--- What the task asks ---
According to the passage on Perl regex matching, what do zero-width assertions match in a string, given that they do not match a character?

--- Selected passage ---
————————
Re: When exactly do Perl regex's require a full match on a string?

Zero-width assertions like ^, $, \A, \Z, \z, \b, \B and \G match at a position in a string, they do not match a character. So $ and \Z will normally match at the position before the newline at the end of the string unless a) there is no newline at the end of the string, or b) the pattern before the assertion would also match a newline.
————————
--- Dataset content ---
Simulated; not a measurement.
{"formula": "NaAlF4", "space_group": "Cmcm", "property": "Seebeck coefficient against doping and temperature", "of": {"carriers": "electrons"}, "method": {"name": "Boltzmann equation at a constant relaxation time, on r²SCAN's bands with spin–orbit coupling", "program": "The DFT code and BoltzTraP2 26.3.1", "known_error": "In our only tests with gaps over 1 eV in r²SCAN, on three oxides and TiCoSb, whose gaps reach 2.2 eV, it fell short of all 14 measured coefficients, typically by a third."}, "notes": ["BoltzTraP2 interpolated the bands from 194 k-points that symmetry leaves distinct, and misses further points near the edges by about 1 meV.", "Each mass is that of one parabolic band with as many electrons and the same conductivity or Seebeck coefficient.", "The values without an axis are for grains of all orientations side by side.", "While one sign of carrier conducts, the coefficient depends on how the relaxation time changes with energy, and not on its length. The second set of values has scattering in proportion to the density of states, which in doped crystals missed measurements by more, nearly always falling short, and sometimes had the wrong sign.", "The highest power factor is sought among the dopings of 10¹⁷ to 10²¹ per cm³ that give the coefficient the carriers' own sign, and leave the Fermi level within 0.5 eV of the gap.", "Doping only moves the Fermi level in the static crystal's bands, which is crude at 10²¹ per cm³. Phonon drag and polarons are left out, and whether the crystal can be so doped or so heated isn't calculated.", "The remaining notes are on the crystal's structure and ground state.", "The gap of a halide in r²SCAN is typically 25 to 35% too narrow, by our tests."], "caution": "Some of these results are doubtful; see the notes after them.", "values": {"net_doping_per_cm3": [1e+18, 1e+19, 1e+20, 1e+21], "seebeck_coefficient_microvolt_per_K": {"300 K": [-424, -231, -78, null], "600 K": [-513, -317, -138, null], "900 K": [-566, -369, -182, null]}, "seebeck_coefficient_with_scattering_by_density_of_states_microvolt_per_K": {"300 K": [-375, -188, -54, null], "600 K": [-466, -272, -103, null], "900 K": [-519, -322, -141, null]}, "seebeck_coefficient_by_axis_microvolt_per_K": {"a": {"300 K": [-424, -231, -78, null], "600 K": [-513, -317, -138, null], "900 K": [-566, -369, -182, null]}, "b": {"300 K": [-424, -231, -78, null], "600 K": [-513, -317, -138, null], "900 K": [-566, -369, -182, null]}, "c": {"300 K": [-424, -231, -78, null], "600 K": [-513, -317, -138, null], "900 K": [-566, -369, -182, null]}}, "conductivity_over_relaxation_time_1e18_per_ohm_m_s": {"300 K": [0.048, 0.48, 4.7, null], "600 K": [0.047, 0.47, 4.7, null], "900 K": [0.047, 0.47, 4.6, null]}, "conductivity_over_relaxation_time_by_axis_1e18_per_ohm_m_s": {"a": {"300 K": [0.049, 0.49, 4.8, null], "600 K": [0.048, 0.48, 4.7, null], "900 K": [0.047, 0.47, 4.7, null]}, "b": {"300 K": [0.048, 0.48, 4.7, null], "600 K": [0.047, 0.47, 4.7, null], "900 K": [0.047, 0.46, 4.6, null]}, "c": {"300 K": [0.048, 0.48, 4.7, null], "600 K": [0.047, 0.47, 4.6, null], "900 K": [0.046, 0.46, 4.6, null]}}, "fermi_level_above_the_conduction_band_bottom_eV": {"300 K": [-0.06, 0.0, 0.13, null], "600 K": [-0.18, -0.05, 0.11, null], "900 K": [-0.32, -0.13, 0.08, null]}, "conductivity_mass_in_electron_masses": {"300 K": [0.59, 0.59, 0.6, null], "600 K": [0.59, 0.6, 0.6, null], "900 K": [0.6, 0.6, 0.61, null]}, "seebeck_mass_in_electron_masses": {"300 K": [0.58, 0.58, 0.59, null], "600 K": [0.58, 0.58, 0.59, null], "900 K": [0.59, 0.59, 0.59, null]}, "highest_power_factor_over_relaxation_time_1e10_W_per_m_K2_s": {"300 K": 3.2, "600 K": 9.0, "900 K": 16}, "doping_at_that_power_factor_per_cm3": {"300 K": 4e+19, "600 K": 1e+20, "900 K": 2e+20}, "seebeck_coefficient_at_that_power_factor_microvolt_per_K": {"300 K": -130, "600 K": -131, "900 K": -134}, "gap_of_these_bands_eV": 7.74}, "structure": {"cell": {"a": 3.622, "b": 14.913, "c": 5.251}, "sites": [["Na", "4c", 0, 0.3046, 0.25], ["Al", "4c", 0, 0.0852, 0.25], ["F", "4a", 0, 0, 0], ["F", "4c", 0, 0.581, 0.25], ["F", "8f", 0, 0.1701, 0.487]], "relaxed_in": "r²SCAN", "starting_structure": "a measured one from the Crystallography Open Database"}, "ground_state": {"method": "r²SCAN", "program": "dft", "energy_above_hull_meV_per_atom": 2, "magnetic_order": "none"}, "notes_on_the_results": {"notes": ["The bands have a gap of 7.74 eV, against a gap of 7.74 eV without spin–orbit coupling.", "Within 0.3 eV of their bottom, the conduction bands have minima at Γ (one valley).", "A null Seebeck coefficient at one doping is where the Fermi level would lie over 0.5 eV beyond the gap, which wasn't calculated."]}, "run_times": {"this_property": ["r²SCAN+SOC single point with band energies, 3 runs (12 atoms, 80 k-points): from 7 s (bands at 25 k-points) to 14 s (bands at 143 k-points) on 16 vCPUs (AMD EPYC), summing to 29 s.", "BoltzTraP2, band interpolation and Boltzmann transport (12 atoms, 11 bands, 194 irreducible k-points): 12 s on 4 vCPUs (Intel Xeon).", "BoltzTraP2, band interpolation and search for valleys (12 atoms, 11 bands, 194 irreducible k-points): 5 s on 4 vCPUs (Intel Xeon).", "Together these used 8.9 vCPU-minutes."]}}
————————
--- Task answer ---
A position.